It’s the second day of Christmas and here I am writing to you!
Surprise! I know. It’s been FOREVER. I’ll try not to leave it so long next time.
I wonder if you’ll even get this little email of mine. Do you have a computer in the North Pole? Do you even know what a computer is? Oh. Ha ha ha. Of COURSE you do, Santa— I’ll bet you’ve given a million of them away, in your time. Maybe even a billion. Well! However many you’ve given, I’m sure they’ve helped to change the world in some wonderful way.
I mean, I don’t really know…
Umm. Santa? I truly am sorry I haven’t written for so long. The thing is, somewhere along the line someone told me you weren’t real—which is completely ridiculous, I know, especially considering I can feel you right here in my heart.

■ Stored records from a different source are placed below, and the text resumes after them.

Al₂Co₅Ni (I4/mmm) was studied in PET-OMat-S (machine-learned potential), where its elastic modulus C44 equals 102.2 GPa, its VRH Poisson's ratio equals 0.381, its polycrystalline longitudinal elastic wave velocity vl equals 5.559 km s⁻¹, its polycrystalline shear wave velocity equals 2.438 km s⁻¹ and its θD^el equals 364.4 K.

Sr2CoGe (R3m) was studied in MACE-MPA-0 (machine-learned potential), where its elastic modulus C44 equals 6.49 GPa and its VRH Poisson's ratio equals 0.324.

Sn8GeSi7 (P-4) was studied in PET-OMat-S (machine-learned potential), where its elastic modulus C44 equals 41.20 GPa, its VRH Poisson's ratio equals 0.239, its empirically estimated Vickers hardness equals 4.955 GPa, its polycrystalline longitudinal elastic wave velocity vl equals 4.593 km s⁻¹, its polycrystalline shear wave velocity equals 2.689 km s⁻¹ and its θD^el equals 292.8 K.

Within PET-OMat-S (machine-learned potential), Sr₂PdAl (R3m) is found to have an elastic modulus C44 of 8.08 GPa, a VRH Poisson's ratio of 0.381, a polycrystalline longitudinal elastic wave velocity vl of 3.674 km s⁻¹, a polycrystalline shear wave velocity of 1.612 km s⁻¹ and a θD^el of 166.0 K.

Within PET-MAD-S 1.6 (machine-learned potential), YScSe (P4/nmm) (keeping the YScTe lattice) is found to have an elastic modulus C44 of 30.48 GPa, a VRH Poisson's ratio of 0.304, a polycrystalline longitudinal elastic wave velocity vl of 3.983 km s⁻¹, a polycrystalline shear wave velocity of 2.113 km s⁻¹ and a θD^el of 239.9 K.

La3SnC2 (I4/mmm) was studied in MACE-MPA-0 (machine-learned potential), where its elastic modulus C44 equals 19.13 GPa, its VRH Poisson's ratio equals 0.324, its polycrystalline longitudinal elastic wave velocity vl equals 3.807 km s⁻¹, its polycrystalline shear wave velocity equals 1.944 km s⁻¹ and its θD^el equals 226.6 K.

InGa₅P₂Bi₄ (P3m1) was studied in MACE-MPA-0 (machine-learned potential), where its elastic modulus C44 equals 12.15 GPa, its VRH Poisson's ratio equals 0.367, its polycrystalline longitudinal elastic wave velocity vl equals 3.133 km s⁻¹, its polycrystalline shear wave velocity equals 1.434 km s⁻¹ and its θD^el equals 155.5 K.

Within PET-MAD-S 1.6 (machine-learned potential), Sn3Mg2SeTe4 (R3m) is found to have an elastic modulus C44 of 31.85 GPa, a VRH Poisson's ratio of 0.260, a polycrystalline longitudinal elastic wave velocity vl of 3.650 km s⁻¹, a polycrystalline shear wave velocity of 2.077 km s⁻¹ and a θD^el of 223.7 K.

Within PET-MAD-S 1.6 (machine-learned potential), Ca₂Mg₅Si₃ (P4mm) is found to have an elastic modulus C44 of 33.01 GPa, a VRH Poisson's ratio of 0.216, a polycrystalline longitudinal elastic wave velocity vl of 6.644 km s⁻¹, a polycrystalline shear wave velocity of 4.000 km s⁻¹ and a θD^el of 465.4 K.

Within MACE-MPA-0 (machine-learned potential), MnAl6Sn2 (P-62m) is found to have an elastic modulus C44 of 14.67 GPa, a VRH Poisson's ratio of 0.425, a polycrystalline longitudinal elastic wave velocity vl of 4.096 km s⁻¹, a polycrystalline shear wave velocity of 1.477 km s⁻¹ and a θD^el of 189.3 K.

Within PET-OMat-S (machine-learned potential), FePt₂Ga (I4/mmm) is found to have an elastic modulus C44 of 54.00 GPa, a VRH Poisson's ratio of 0.354, a polycrystalline longitudinal elastic wave velocity vl of 3.864 km s⁻¹, a polycrystalline shear wave velocity of 1.839 km s⁻¹ and a θD^el of 252.5 K.

Cd₅HgSSe₅ (R3) was studied in PET-MAD-S 1.6 (machine-learned potential), where its elastic modulus C44 equals 11.94 GPa, its VRH Poisson's ratio equals 0.367, its polycrystalline longitudinal elastic wave velocity vl equals 3.434 km s⁻¹, its polycrystalline shear wave velocity equals 1.573 km s⁻¹ and its θD^el equals 173.0 K.

Pd₃Au₂Sn₃ (R3̄m) was studied in hybrid DFT (HSE06), where its elastic modulus C44 equals 35.12 GPa, its VRH Poisson's ratio equals 0.409, its polycrystalline longitudinal elastic wave velocity vl equals 3.388 km s⁻¹, its polycrystalline shear wave velocity equals 1.332 km s⁻¹ and its θD^el equals 169.6 K.

Within PET-OMAD-S (machine-learned potential), CaPdCuGa₂ (I4̄m2) is found to have an elastic modulus C44 of 26.47 GPa, a VRH Poisson's ratio of 0.380, a polycrystalline longitudinal elastic wave velocity vl of 3.970 km s⁻¹, a polycrystalline shear wave velocity of 1.744 km s⁻¹ and a θD^el of 224.1 K.

SrCu₂GeSb₂ (P3̄m1) (keeping the SrCu₂SnSb₂ lattice) was studied in PET-MAD-S 1.6 (machine-learned potential), where its elastic modulus C44 equals 14.29 GPa, its VRH Poisson's ratio equals 0.321, its polycrystalline longitudinal elastic wave velocity vl equals 3.168 km s⁻¹, its polycrystalline shear wave velocity equals 1.626 km s⁻¹ and its θD^el equals 186.3 K.

Mg3Y4Sn (R-3m) was studied in PET-OMAD-S (machine-learned potential), where its elastic modulus C44 equals 20.83 GPa, its VRH Poisson's ratio equals 0.293, its polycrystalline longitudinal elastic wave velocity vl equals 4.163 km s⁻¹, its polycrystalline shear wave velocity equals 2.253 km s⁻¹ and its θD^el equals 252.9 K.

I’ll never let you go Santa.
Nope. Not ever. And do you know why?
Because I believe in magic. I believe in the magic of you.
That’s okay, isn’t it? For a big kid like me to believe in you always and forever and always, again?
Because, Santa, you’ve gotta know this: the magic of you lit the fire inside me. The magic of you helped to build me—helped fill me with all the bits of happy—and I am just not cool with letting you slip away quite so easily.
Big kids are allowed to believe, aren’t we, Santa?
I really hope you write back.
I really hope you write back and say, ‘Yes, Brooke, it’s okay for big kids to believe, too.’ Because I think my joy butterflies need you to keep them alive, Santa, I really and truly do. After all, joy butterflies eat magic for breakfast, lunch AND dinner. Without you…my joy butterflies might starve!
I really have waffled on.
I just wanted you to know this, Santa, I haven’t forgotten you. You’re still here, always in my heart.
Christmas has always been a special time of year, for me.
It’s a time that brings people together, a time that turns our worldly differences into love hearts and butterflies (and we all know how much this girl loves love hearts and butterflies.)
So, this year, I’ve decided to celebrate with the people who bring out the love hearts and butterflies in me: YOU GUYS. (Aww. Group hug. ALL the love hearts.)
I’d so dearly love you to share the next twelve days with me.
I have no idea what they’ll bring and, to be honest, that’s really the way I like to live this little life of mine. There’s something so wondrous about waiting for life to reveal itself, wouldn’t you say?
Week by week. Day by day.
Moment by moment.
So. Let’s do this.
Let’s share this life of ours for all the days leading up to that jolly day itself.
Christmas. (Or whatever it is that you celebrate. Love is love is love, am I right? )
My rough plan is: day one will start tomorrow and I’ll carry on bugging you once a day until the 24th of December (Australian time, sorry to those of you overseas.)
Let’s do this.
It’ll be so super jolly, we won’t have any room left in our sparkly, love filled hearts.